Nzinga a Nkuwu, aka João I of Kongo, converted to Roman Catholicism in 1491, following contact by Portuguese explorer Diogo Cão. So complete was the totalitarianism of the Congolese empire at the time that at João's conversion the entire kingdom became de jure a Catholic state. This was expanded upon by further rulers; Afonso I (Nzinga Mbemba) attributed his victory at the capitol of M'banza-Kongo against his half-brother Mpanzu a Kitima thanks to divine intervention in the form of a vision of the Virgin Mary and Saint James. Following said event Alfonso devoted himself to spreading the Catholic faith throughout his kingdom, creating religious institutions, particularly schools, to spread Catholicism. Rui d'Aguir, the Portuguese royal chaplain sent to advice Alfonso, famously declared that the emperor knew more about the tenants of the Christian faith than d'Aguir himself did. Alfonso's own son Henrique was sent to Europe to study, becoming an ordained priest in 1518 and Bishop of Utica, returning to Kongo in the early 1520s to basically run Kongo's new church system. He died in 1531, as he was preparing to travel to Europe for the Council of Trent.

You don't need Europeans (whites) converting/aiding African slaves to make them Catholic. Many Africans were Christians of one flavor or another long before the first American colonies were settled.

Yes, I knew some Africans(like Ethiopians) were Christian. And I don't discuss you about the early conversion of the rulers of Kongo. Rulers who converted to a religion different to the people's one was not uncommon back then. The Norse kings did so, the Saxons, the Lithuanians, and some others I don't remember now.

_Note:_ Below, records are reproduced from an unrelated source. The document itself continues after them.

{"compound": "InGaZnO4 in the amorphous phase", "system": "Zn atom (bonded to 4 O; 3.65 Å from the defect) at an O vacancy (charge 0; the missing O was bonded to 1 Ga and 2 Zn; nearest metals Zn at 1.6 Å, Ga at 1.7 Å, Zn at 1.8 Å, Zn at 2.7 Å and Zn at 3.3 Å)", "method": "r2SCAN", "remark": "such values missed their lab check; a learned potential made the glass", "quadrupole coupling C_Q of ⁶⁷Zn [MHz]": -20.9, "field-gradient asymmetry η": 0.75}
{"compound": "a-InGaZnO (In:Ga:Zn = 4:1:1)", "system": "Zn atom (bonded to 5 O; to 4 O without the defect; 2.46 Å from the defect) at interstitial H (charge -1; as a hydroxyl; nearest metals Zn at 2.5 Å, In at 2.8 Å, In at 2.8 Å, Ga at 3.0 Å and Ga at 3.1 Å)", "method": "r2SCAN", "remark": "such values missed their lab check; a learned potential made the glass; it may ionize in a larger cell; metals trap two of the electrons, and in HSE06 such forms are almost never as stable as charge +1", "quadrupole coupling C_Q of ⁶⁷Zn [MHz]": -30.3, "field-gradient asymmetry η": 0.42}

Calculated properties

tetragonal Co4AgRu5 (P4/mmm) by DFT-PBEsol → density 11.36 g cm⁻³, mean distance to the closest neighbouring atom 2.524 Å, lattice parameter a 2.590 Å, cell length c 18.50 Å, mean distance between the Ru site and its first-shell neighbors 2.540 Å
rhombohedral Sr3Ga2O6 (R-3c) by DFT-r2SCAN → density 4.827 g cm⁻³, mean distance to the closest neighbouring atom 1.974 Å, lattice parameter a 9.872 Å, cell length c 12.19 Å, average nearest-neighbor distance at the 3-coordinate Ga site 1.782 Å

Q: What does r2SCAN meta-GGA give for Tb3Al (Pm-3m) (remark: 4f moments left out; the magnetic order is undecided)?
A: The net magnetic moment μ is 0.18 μB/atom.

Task: estimate the HSE06 hybrid DFT result for double perovskite NaBa2ReO6.
Answer: theoretical lowest direct bandgap 3.35 eV

Q: What does r2SCAN meta-GGA give for SrCaCoN2 (C2/m)?
A: The theoretical electronic band gap is 0.75 eV.

Q: What does r2SCAN meta-GGA give for LuCuO2 (P6_3/mmc)?
A: The G is 39 GPa and the Young's modulus is 108 GPa.

Task: estimate the Boltzmann equation in r2SCAN result for Lu4Hf3O12 (P-1).
Answer: ratio of coherence conductivity κc to total lattice thermal conductivity κL at 300 K (BTE with the r2SCAN functional) 20.69 %, κL anisotropy (max/min) at 300 K from the r²SCAN phonon BTE 1.47, lattice thermal conductivity along the least conductive direction at 300 K (r2SCAN) 2.56 W/m-K, mean ratio of phonon line width to phonon frequency at 300 K (DFT-BTE, r2SCAN) 2.70 % and BTE-calculated mean phonon thermal conductivity κph at 300 K using the r²SCAN functional 3.11 W/m-K

Q: What does HSE06 hybrid DFT give for MgMnTe2 (P-4m2)?
A: The phonon mean free path at 50% cumulative lattice thermal conductivity at 300 K (BTE, HSE06) is 261.6 nm and the relative weight of the four-phonon channel in the scattering of phonons that carry heat, from HSE06-based Boltzmann transport at 300 K is 25.1 %.

Task: estimate the DFT-LDA result for epsilon-FeSi.
Answer: V/N 10.4 Å^3/atom

Q: What does r2SCAN meta-GGA give for a (11-20)-oriented surface of hexagonal GdInO3?
A: The ionisation energy is 5.86 eV.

First-principles data

[r2SCAN+U] Li3MnV4O12 (space group #1): ΔHf = -2.38 eV atom⁻¹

Computed values

| formula | symmetry | method | result |
|---|---|---|---|
| ZnPbSSe | R3m, #160 | PET-OMAD-S (machine-learned potential) | formation energy -0.48 eV/atom |
| Fe3CoPt4Ni4 | Pmm2, #25 | PET-OMat-S (machine-learned potential) | lowest optical phonon at the zone centre (negative if imaginary) 70.13 cm⁻¹ |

But what I am intending to say is that most of the common people, were not Catholics. Today, just like 55% of the population is Catholic, and a big share of it is mainly because of Portuguese missionaries in the XIX and XX Centuries. So if 10 slaves were captured in Angola in lets say 1650, the most probable thing is at most that 1 or 2 of them were Catholic while the rest were not.